Thursday, January 22, 2015

Colder: Bad Seed #2

written by Paul Tobin
art by Juan Ferreyra

If Nimble Jack was a villain of sly (and rambunctious), psychological anguish, a creature who took pleasure in cultivating nightmarish insanity in his victims, Swivel is a villain of body horrors, of fine and precise and skin-crawling tortures.  His collection of fingers harvested from passing pedestrians, his flaying of a man's back for "paper," Swivel considers the human body little more than a store of resources to be gleaned at his pleasure or need.  But it is his startling moment of spine-tingling generosity that's really creepy:  helping pull a small splinter from a young girl's hand with his face full of fingers.  She hardly blinks.  He compliments her "pretty fingers" (Colder: Bad Seed #2: 8).

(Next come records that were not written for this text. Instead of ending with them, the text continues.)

Calculated properties

Q: What does r2SCAN meta-GGA give for the (3 2 1) cubic Nb12Mn3Ru surface (Pm-3m, #221)?
A: The γ_surf is 2.5 J/m2.

Q: What does r2SCAN meta-GGA give for trigonal Ge3N4 (trigermanium tetranitride) (P-3m1, #164)?
A: The density is 5.79 g/cm^3, the E_hull (compound itself excluded from the hull) is 84 meV per atom and the E_coh per atom is 4.48 eV atom⁻¹.
Experiment gives Ge3N4 (rhombohedral, R-3) a density of 5.25 g/cm³ (pycnometry).

Task: estimate the r2SCAN meta-GGA result for wulfenite (lead molybdenum oxide).
Answer: net magnetic moment μ 0.0 μB per atom

Q: What does r²SCAN+rVV10 give for AgBi2SbO6 (P21/c)?
A: The mean atomic volume is 14 Å3/atom.

Q: What does r2SCAN meta-GGA give for the (1 1 3) tetragonal Ti4Cr2InGe surface (P-4m2, #115)?
A: The vacuum work function is 4.0 eV.

Q: What does r2SCAN meta-GGA give for HfMnNiZn2Ge4 (P-4m2)?
A: The mean atomic volume is 16 Å3/atom.

Q: What does a learned potential, harmonic, on a structure that the potential relaxed and DFT didn't give for monoclinic YScHfSe5 (C2, #5)?
A: The frequency of the softest zone-centre optic mode with a machine-learning interatomic potential (negative when imaginary) is 10 1/cm, the highest Γ-point phonon frequency without LO-TO splitting (machine-learning potential) is 294 1/cm, the lowest vibrational wavenumber among modes that double the unit cell (machine-learned force field, negative when imaginary) is 3 1/cm, the largest imaginary phonon frequency from a machine-learning potential (given as negative, 0 if none) is 0 1/cm, the maximum phonon frequency (machine-learning potential) is 309 1/cm and the MLIP-predicted mean phonon wavenumber is 151 1/cm.

Task: estimate the r²SCAN+U+rVV10 result for orthorhombic NaCu2MnTc4O12 (Immm, #71).
Answer: theoretical VBM–CBM gap 0.7 eV

Task: estimate the r2SCAN meta-GGA result for Ti4Mn2O (Fd-3m) (no spin).
Answer: bulk modulus B 197 GPa

Q: What does r²SCAN+rVV10 give for rhombohedral Ge2Sb4Se3 (R-3m, #166)?
A: The density is 5.80 g/cm^3, the E_hull (compound itself excluded from the hull) is 52 meV per atom, the E_coh per atom is 3.16 eV atom⁻¹ and the N(EF) is 0.02 per eV per atom.

Q: What does r²SCAN+rVV10 give for cubic Th2SbTe (Fm-3m, #225)?
A: The density is 10.42 g/cm^3, the E_coh per atom is 5.64 eV atom⁻¹ and the N(EF) is 0.60 per eV per atom.

Task: estimate the G0W0 with the Bethe-Salpeter equation (from r²SCAN) result for monoclinic C4H2O2N4Se9 (C2, #5).
Answer: lowest direct excitonic transition energy from G₀W₀ and the Bethe–Salpeter equation 2.71 eV, theoretical exciton binding energy included in the optical gap 0.40 eV and first singlet exciton binding energy using G0W0 levels 0.40 eV

Task: estimate the r²SCAN+rVV10 result for orthorhombic MoMnSb2 (Pmc2_1, #26).
Answer: formation energy 0.0 eV atom⁻¹

Q: What does r2SCAN meta-GGA give for hexagonal LiVF3 (P6_322, #182)?
A: The formation energy is -3.0 eV atom⁻¹.

Q: What does HSE06 hybrid DFT give for orthorhombic Ca3CrO4 (Pmmm, #47)?
A: The maximum local magnetic moment is 2.65 Bohr magnetons, the magnetisation μ0M is 0.00 T and the lowest energy among non-FM spin configurations, referenced to FM is -327 meV per magnetic atom.

Q: What does r2SCAN meta-GGA give for monoclinic CaZnSn2 (P2_1, #4)?
A: The net magnetic moment μ is 0.0 μB per atom.

Q: What does r2SCAN meta-GGA give for triclinic Ca2Fe2(CO3)5 (P1, #1)?
A: The density is 3.05 g/cm^3, the E_hull (compound itself excluded from the hull) is 21 meV per atom and the E_coh per atom is 5.78 eV atom⁻¹.

Q: What does r2SCAN meta-GGA give for monoclinic Sr2LaScO5 (P2_1/c, #14)?
A: The mean atomic volume is 15 Å3/atom.

Task: estimate the r2SCAN meta-GGA result for antiperovskite Mn3HgN.
Answer: formation energy -0.3 eV atom⁻¹

Task: estimate the r2SCAN meta-GGA result for the (1 2 0) orthorhombic Mn3IrAl surface (P2_12_12_1, #19).
Answer: vacuum work function 4.1 eV

Task: estimate the r²SCAN+rVV10 result for AuCrSnTe5 (Cmmm).
Answer: formation energy -0.1 eV atom⁻¹

Task: estimate the r2SCAN meta-GGA result for the (2 1 0) cubic MnBe surface (Pm-3m, #221).
Answer: vacuum work function 4.2 eV

Task: estimate the r²SCAN+rVV10 result for rhombohedral CaIn2Sb2 (R-3m, #166).
Answer: formation energy -0.6 eV atom⁻¹

Q: What does r2SCAN meta-GGA give for tetragonal Fe4Os (I4/mmm, #139)?
A: The maximum local magnetic moment is 2.84 Bohr magnetons, the magnetisation μ0M is 0.00 T, the magnitude of the spin polarization at the Fermi level is 0.00 % and the lowest energy among non-FM spin configurations, referenced to FM is -8 meV per magnetic atom.

Task: estimate the r2SCAN meta-GGA result for triclinic MoB2O6 (P1, #1).
Answer: density 3.08 g/cm^3, E_hull (compound itself excluded from the hull) 52 meV per atom and E_coh per atom 6.18 eV atom⁻¹

Q: What does r²SCAN+rVV10 give for Mg3NiSb (R3m) (remark: the magnetic order is undecided)?
A: The net magnetic moment μ is 0.0 μB per atom.

Q: What does r2SCAN meta-GGA give for trigonal Ga2V3S6 (P-3m1, #164)?
A: The formation energy is -1.1 eV atom⁻¹.

Q: What does r²SCAN+rVV10 give for MgHg7Te8 (P-4m2)?
A: The net magnetic moment μ is 0.0 μB per atom.

Q: What does r²SCAN+rVV10 give for orthorhombic Sn2WO4 (Pbcn, #60)?
A: The mean atomic volume is 15 Å3/atom.

Task: estimate the r2SCAN meta-GGA result for hexagonal Zr2WRe3 (P6_3/mmc, #194).
Answer: net magnetic moment μ 0.0 μB per atom

Q: What does r2SCAN meta-GGA give for triclinic MgRu2O5 (P-1, #2)?
A: The density is 5.91 g/cm^3, the E_hull (compound itself excluded from the hull) is 98 meV per atom and the E_coh per atom is 5.10 eV atom⁻¹.

Task: estimate the r²SCAN+U result for rhombohedral LaMoO3 (R-3c, #167).
Answer: formation energy -2.9 eV atom⁻¹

Declan's past has always been a fine mystery, a dark, probably dangerous history both criminal and mentally ill, one that Nimble Jack used to taunt him.  But it was always assumed that his abilities, his particular command of insanity and the nightmare world were a gift, so to speak, from Jack himself, a consequence of Jack's command to "grow colder," but Declan may not be any more mortal than Nimble Jack or Swivel.  After all, "He's a killer.  Yes.  The Killer.  The HarvesterThirty-two men.  Seven women.  A dog" (10).  And it has something to do with an apartment building that exists in both worlds.

Tobin's agents of insanity bring with them an unusual, but surprisingly insightful perspective.  What a man is is very often what he has done, though we sometimes like to think differently.  How much time before we leave our past actions behind us, before they no longer define who and what we are?
Reece:  "I've known Declan for almost six years.  For five of them he was catatonic.  For the others he's been helping people.  He's not a murderer."

Swivel:  "Neither am I.  Well, not for almost twenty minutes, now." (11)
Only a few minutes later, after wishing them a happy goodbye with the promise of their new marriage, Declan callously sucks a freshly healed couple's insanity to take him to the Hunger World, dragging them along with him.  Death, perhaps not, but certainly life-destroying.  The Bad Seed offers the promise of finding out who Declan really is.